Precession of Mercury’s Perihelion. Everything has been exaggerated to make it easier to see.

This is caused by the gravitational pull of other planets and celestial bodies in the area and is normal under Newtonian physics. The problem was that when scientists went and calculated how the ellipse should be moving, their calculations were off by about 7%. Now, getting a calculation like this does not necessarily mean that there is something wrong with the formula. After all, everything in the solar system besides the Sun is dark, and, therefore, hard to see in the empty vastness of space.

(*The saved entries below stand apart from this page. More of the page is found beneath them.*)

Output of a DFT surrogate for materials that may not exist:

trigonal Ba$_4$Rh$_2$Pd in #144 / ML-r2SCAN / bare Drude plasma energy: 1.64 eV
AgVSiO5 in C2/c / ML-r2SCAN / predicted lowest direct energy gap with spin–orbit effects: 1.01 eV
SrBiO$_3$(010) with a Co$_2$FeAl(111) overlayer, fit 2 / ML-r2SCAN+rVV10 with HSE06 band edges (remark: this method failed a lab check) / hole barrier height: 1.15 eV
orthorhombic BiIn$_2$NbO$_8$ in #65, at a temperature of 300 K / ML-r2SCAN / median heat-carrier speed: 3.09 km s⁻¹
tetragonal Ga$_4$AlSb$_5$ in #118 / ML-r2SCAN and r2SCAN+rVV10 / below-gap reflectance: 0.337
La2Mg2Cu in Pnna / ML-r2SCAN / density of electronic states at ε$_F$: 0.82 per eV per atom
rhombohedral Co$_3$Al$_2$Si$_3$ in #160 / ML-r2SCAN / cohesive energy of the solid: 4.85 eV per atom
tetragonal LiCa$_3$La$_3$Mg$_6$Ir$_8$Te$_6$ in #129 / ML-PBEsol / E: 96 GPa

* interface of GaSb with In₀.₃₇₅Al₀.₆₂₅As₀.₃₇₅Sb₀.₆₂₅ (substrate: InP(001)): ML-HSE06 + spin-orbit coupling (remark: this method failed a lab check) valence band offset Ev(first layer) − Ev(second layer) 0.48 eV
* interface of GaAs with Si (substrate: GaAs(001)): ML-HSE06 + spin-orbit coupling (remark: this method failed a lab check) valence band offset Ev(first layer) − Ev(second layer) 0.10 eV
* interface of InP with MgS₀.₃₇₅Se₀.₆₂₅ (substrate: Zn₀.₆₂₅Cd₀.₃₇₅Se(001)): ML-HSE06 + spin-orbit coupling (remark: this method failed a lab check) valence band offset Ev(first layer) − Ev(second layer) 1.53 eV
* interface of Al₀.₇₅Ga₀.₂₅As with Al₀.₉₃₇₅Ga₀.₀₆₂₅As₀.₈₁₂₅P₀.₁₈₇₅ (substrate: GaAs₀.₈₇₅P₀.₁₂₅(001)): ML-HSE06 + spin-orbit coupling (remark: this method failed a lab check) valence band offset Ev(first layer) − Ev(second layer) 0.21 eV
* interface of In₀.₃₁₂₅Ga₀.₆₈₇₅As₀.₈₁₂₅P₀.₁₈₇₅ with InAs₀.₃₇₅P₀.₆₂₅ (substrate: GaSb(001)): ML-HSE06 + spin-orbit coupling (remark: this method failed a lab check) valence band offset Ev(first layer) − Ev(second layer) 0.35 eV
* interface of GaAs₀.₀₆₂₅Sb₀.₉₃₇₅ with AlSb (substrate: In₀.₅₅Ga₀.₄₅As(001)): ML-HSE06 + spin-orbit coupling (remark: this method failed a lab check) valence band offset Ev(first layer) − Ev(second layer) 0.41 eV
* interface of Zn₀.₅₆₂₅Cd₀.₄₃₇₅Se with InP (substrate: Zn₀.₆₂₅Cd₀.₃₇₅Se(001)): ML-HSE06 + spin-orbit coupling (remark: this method failed a lab check) valence band offset Ev(first layer) − Ev(second layer) -0.39 eV
* interface of Hg₀.₁₂₅Zn₀.₃₇₅Cd₀.₅S₀.₄₃₇₅Se₀.₅₆₂₅ with InAs₀.₉₃₇₅Sb₀.₀₆₂₅ (substrate: InAs(001)): ML-HSE06 + spin-orbit coupling (remark: this method failed a lab check) valence band offset Ev(first layer) − Ev(second layer) -0.77 eV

Estimates, from a fitted model

For each compound: ML-estimated volume per atom [Å³]; ML-estimated highest phonon frequency [THz]
PH4WCl6: 19.2, 59.2
NiBe2Sc2Se6 (nickel beryllium scandium selenide): 19.8, 15.3
Ca2BIN2: 21, 52.1
Nb2CrS5 (niobium chromium sulfide): 17.5, 12.6
PtS2O6F2: 14.4, 38.7
B2As3Pb6F27: 14.9, 25.0
Ca8Nb3As4I3O30: 14.5, 27.4
NaSrSiHO4: 12.1, 55.0
Ca2SmAsW2O12: 12.8, 27.7
intermetallic Ti3Bi [Pm-3n]: 18.7, 8.44
Zr2Te4F2O11 [P-1]: 15.2, 25.0
Cs2TaI6: 43, 5.15
Sr3Bi2TeO9: 15.2, 20.5
K9Tm2Cr2Ga3O15: 15.5, 21.0
Sr2As3HO9: 13.8, 43.2
YMg2PbO6 (yttrium magnesium lead oxide): 12.0, 19.1
AgPrC2O2Cl2F6: 16.6, 49.5
K2Er2B2TeO10 [P21/c]: 12.9, 36.9
intermetallic SrCo5 [R-3m]: 14.9, 8.54
intermetallic Mn2.51Pt1.49: 14.8, 7.26
Na2Al2Sb2O7: 15.0, 25.0
ErAgTe0.3Se1.7: 25, 6.14
Ba2Dy0.3Er0.7NbCe0.018O6.04: 15.0, 24.3
Ca5K2O8: 14.6, 16.4
CaP4Cu6Cl6: 19.3, 12.2
MgH4Ba5N2O5: 16.1, 68.0
GePb4Br4O4: 23, 19.5
SnTe2 (tin telluride): 31, 5.20
Ta2.7Si3Nb2.3: 15.8, 13.7
Sr3InCuO6 (strontium indium copper oxide): 14.2, 18.5
Be3P2 (beryllium phosphide): 12.8, 20.3
intermetallic EuPbIn: 30, 4.23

Compound & Symmetry & Theory & Result \\
\hline
hexagonal Nb$_3$O$_6$V & #193 & ML-r2SCAN & elastic constant (C12) 133 GPa \\
orthorhombic In$_2$Pd$_3$PtZn$_8$Zr & #55 & ML-r2SCAN & states at Fermi level 0.324 per eV per atom \\
orthorhombic Nb$_2$Pt$_3$S$_8$ & #55 & ML-r2SCAN+SOC & valence spin splitting 0.00 meV \\
PdAsS & Pbcn & ML-r2SCAN & cohesive energy 3.73 eV/atom \\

The thought was that maybe there was another planet between Mercury and the Sun that was affecting its orbit. This theory was not just a shot in the dark. The planet Neptune had in fact been found in a very similar way by analyzing the orbit of Uranus and noting that it was not behaving exactly as it should be. Further giving credence to the idea was just how close Mercury was to the Sun. If there were another planet between Mercury and the Sun, then it would be hard to make out since the Sun’s light drowns out any competitors. The idea so captivated scientists of the time that the new planet was given a name, Vulcan, and a few scientists even claimed to have observed it. None of the observations could be verified, however, and as time went on, it became more and more unlikely that there was a planet escaping detection. Something else must have been going on.

Enter Albert Einstein. In 1915, he released his general theory of relativity on the world which encapsulated his special relativity from a decade before and generalized it to work in contexts where gravity was significant. This new theory worked in every place that Newton’s old theories of gravitation worked, but it also predicted that the orbit of Mercury was just as it was.

What are we to make of this? In some sense, it feels like we should say that Newton’s equations were wrong. They make definite predictions about the world, and, yes, sometimes they are remarkably accurate and useful, but if you plug certain conditions into them (or really any conditions), they just give you “the wrong answer”. Now, make no mistake. I am not proposing here that we should be ultimately frightened or unnerved by this. This is exactly how science is supposed to work. We try to find equations and formulas that model how the real world works. Then, we try to find scenerios to test the limits of our formulas and understanding. Then, we see if we can come up with better equations and formulas that cover the old cases and the new ones.

Mathematics, on the other hand, works differently. It would be a much more serious issue if we thought that a^2 + b^2 = c^2 for all Euclidean right triangles and then someone found a particular Euclidean right triangle that it doesn’t work for, much more serious.